The former infrastructure tsar, who resigned from the National Infrastructure Commission in December 2017 over May’s handling of negotiations, said he expected Jeremy Corbyn and the Labour party’s non-committal stance on Brexit to change.

He said: “The fundamental problem Jeremy has with the EU is that it’s not a Latin American liberation movement. It doesn’t immediately get Jeremy’s juices going.

“But my view is that we will get Labour support for the referendum and Jeremy will be out there campaigning for it.”

Green Party member Alban Thurston, 61, said: “Today is yet another crack in this iceberg of immobility. The incoherencies of Brexit really are coming to the fore. The whole iceberg is crumbling into the sea. These developments have brought a people’s vote much much closer.

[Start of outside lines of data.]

formula; symmetry; case; theory; remark; result; lab value
MgPd2Sr2; C2/c, monoclinic; -; LDA; -; calculated VBM–CBM gap 0.00 eV; -
AuNaC2N2; R-3, rhombohedral; -; MACE-MPA-0 (machine-learned potential); -; heat of formation -0.12 eV/atom; -
Pb2Ge3C5; C2, monoclinic; in the unit cell of Pb2Si3C5; PBEsol; -; average electron effective mass 0.34 m₀; -
RuPdNi2Si4; Pm; +0.75% uniaxial strain along [010]; PBEsol; -; "D(E) averaged from about 0.2 eV below to about 0.2 eV above E_F 0.259 states/eV per atom; E(ε) − E(0) 0.356 meV atom⁻¹; longitudinal stress in uniaxial tension (+) or compression (−) 0.911 GPa"; -
delta′-NbN; -; input structure in space group P63/mmc; r2SCAN; -; heat of formation -1.36 eV/atom; NbN (hexagonal): formation enthalpy -56.8 kcal/mol
MoW2; P-3m1, trigonal; +1.5% equibiaxial strain in (0001); PBEsol; -; "D(E) averaged from about 0.2 eV below to about 0.2 eV above E_F 0.507 states/eV per atom; average v_F 7.615 10⁵ m/s; E(ε) − E(0) 11.37 meV atom⁻¹; average in-plane normal stress (+ tensile, − compressive) 7.827 GPa"; -
PtCo; P6_3/mmc, hexagonal; alternating spin-up and spin-down (10-10) planes; TPSS; -; net spin moment 0.00 μB per atom; PtCo (tetragonal, P4/mmm): saturation moment per atom 1.18 μB (low temperature)
Sr3GeSe4; Pm-3m; -; revPBE; -; "single-crystal elastic constant C44 19.00 GPa; Poisson's ratio (Voigt–Reuss–Hill average) 0.240; v_L (polycrystal) 4.052 km s⁻¹; transverse elastic wave velocity in the polycrystal 2.369 km s⁻¹; Debye temperature from elastic constants 250.6 K"; -
ordered Mg0.75Zn0.25Se; Cm, monoclinic; -; LDA; -; heat of formation -1.03 eV/atom; -
TiCoAl; P3m1; -; PBEsol; -; "D(E) averaged from about 0.2 eV below to about 0.2 eV above E_F 1.090 states/eV per atom; average v_F 1.564 10⁵ m/s"; -
C15 Ni2La; Fd-3m, cubic; +0.5% equibiaxial strain in (110); PET-OMat-S (machine-learned potential); -; volume 16.6 A^3/atom; unstrained Ni2La (Fd-3m): volume 16.56 Å³/atom (diffraction)
ordered Hf0.5Zr0.5O2; P4/mmm, tetragonal; -; MS2; doubtful: it includes the strain energy of another functional's geometry; heat of formation -3.63 eV/atom; -
Sn3Cu2Au; P-3m1, trigonal; -; PET-OMat-S (machine-learned potential); -; "single-crystal elastic constant C44 30.93 GPa; Poisson's ratio (Voigt–Reuss–Hill average) 0.349; v_L (polycrystal) 3.464 km s⁻¹; transverse elastic wave velocity in the polycrystal 1.669 km s⁻¹; Debye temperature from elastic constants 203.1 K"; -
Al2GaScN4; P3m1, trigonal; -; SevenNet-0 (machine-learned potential); -; volume 11.8 A^3/atom; -
ordered Mg0.5Zn0.5O; R3m, rhombohedral; +2.4% biaxial strain in (0001), no Poisson relaxation; RPBE; -; calculated VBM–CBM gap 1.56 eV; Mg0.5Zn0.5O (alloy): band gap 4.5 eV (film)
Ti2ZrNbO8; I-4m2, tetragonal; -; PBE; -; "density 4.620 g/cc; average nearest-neighbor distance 1.863 Å; cell length a 6.764 Å; lattice parameter c 6.409 Å; avg. NN distance at the Nb site (8 neighbors) 2.191 Å"; -
TaSiC2; P3m1, trigonal; +1.5% shear deformation between [11-20] and [1-100]; PBEsol; -; "D(E) averaged from about 0.2 eV below to about 0.2 eV above E_F 0.482 states/eV per atom; average v_F 3.354 10⁵ m/s; E(ε) − E(0) 1.138 meV atom⁻¹; shear stress σ_s 1.946 GPa"; -
Ti2CrN3; P-3m1; -; r2SCAN; -; net spin moment 0.40 μB per atom; -
ordered Cs0.5K0.5F; P4/mmm, tetragonal; -; PET-MAD-S 1.6 (machine-learned potential); -; "arithmetic mean of the Voigt and Reuss shear moduli 11.32 GPa; Young's modulus (Voigt–Reuss–Hill average) 29.59 GPa; single-crystal elastic constant C11 41.14 GPa; single-crystal elastic constant C12 25.40 GPa; single-crystal elastic constant C13 9.78 GPa; single-crystal elastic constant C33 57.28 GPa"; -
t-ZrO2; -; -2.4% uniaxial strain parallel to [001]; MACE-MPA-0 (machine-learned potential); -; lowest zone-centre optic mode frequency (negative when imaginary) 44.40 cm^-1; -
Li2HfWO6; R3; -4.5% uniaxial strain along [0001]; SevenNet-0 (machine-learned potential); -; volume 10.9 A^3/atom; -
NbTa2TiC4; Cmmm, orthorhombic; -; r2SCAN; -; D(E) averaged from about 0.2 eV below to about 0.2 eV above E_F 0.308 states/eV per atom; -
NiPtCo; Imm2, orthorhombic; -1% equibiaxial strain in (001); PBEsol; -; net spin moment 0.94 μB per atom; -
V2SSe2; P-3m1; at 4 GPa; LDA; -; "D(E) averaged from about 0.2 eV below to about 0.2 eV above E_F 0.718 states/eV per atom; largest atomic spin magnetic moment 0.001 μ_B"; -
Mo5B2Si; I4/mcm, tetragonal; +2.4% equibiaxial strain in (001); revPBE; -; D(E) averaged from about 0.4 eV below to about 0.4 eV above E_F 0.648 states/eV per atom; -
Cd2SiGeO6; R3, rhombohedral; -; LDA; -; volume 10.6 A^3/atom; -
Ga4TeSe2S; P3m1, trigonal; -; GW (G0W0@PBE); -; calculated VBM–CBM gap 1.17 eV; -
Ti2AlCuO6; R3, rhombohedral; -3% [1-100] uniaxial strain, lateral dimensions fixed; r2SCAN; -; "E(ε) − E(0) 10.54 meV atom⁻¹; longitudinal stress in uniaxial tension (+) or compression (−) -11.77 GPa"; -
Sr2ZrRuO6; I4/m; +1% uniaxial strain along [001]; PBE; -; average strain perpendicular to the loading direction -0.270 %; -
NiPtIrFe; P2/m, monoclinic; in the unit cell of FeCoPtNi; LDA; -; calculated VBM–CBM gap 0.00 eV; -
GeBi2Sb2Se7; P-3m1, trigonal; -; r2SCAN+rVV10; doubtful: the gap is so narrow that the bands may be inverted; average electron effective mass 0.14 m₀; -
Al2GaIn2N5; R3m, rhombohedral; +2.4% equibiaxial strain in (0001); PBEsol; -; out-of-plane strain ε_⊥ for the (0001) orientation -1.167 %; -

“We are a very very broken country and in some ways the debate over the two years shows what a broken nation we are. Lord Adonis talks about ways of healing this.”

Chairperson of the Wandsworth branch, Helen Rennie-Smith, said: ‘It’s really valuable to get this sort of input, particularly on a day that has been so eventful in parliament. It’s so exciting and raises morale.”

Campaigns organiser, Ben Austin, said: “Nights like tonight act as a good drawcard for members of the local community in Wimbledon to engage with us.

“You need to do all sorts of activities and getting a big name of the People’s Vote to come talk to us is quite impressive. We want people to feel excited about the campaign.”

Lord Adonis was signing copies of his new book ‘Saving Britain: How We Must Change to Prosper in Europe’ co-written with Will Hutton, principal of Hertford College, Oxford.

Current odds for a second Brexit referendum taking place are 6/5 according to Sky Bet.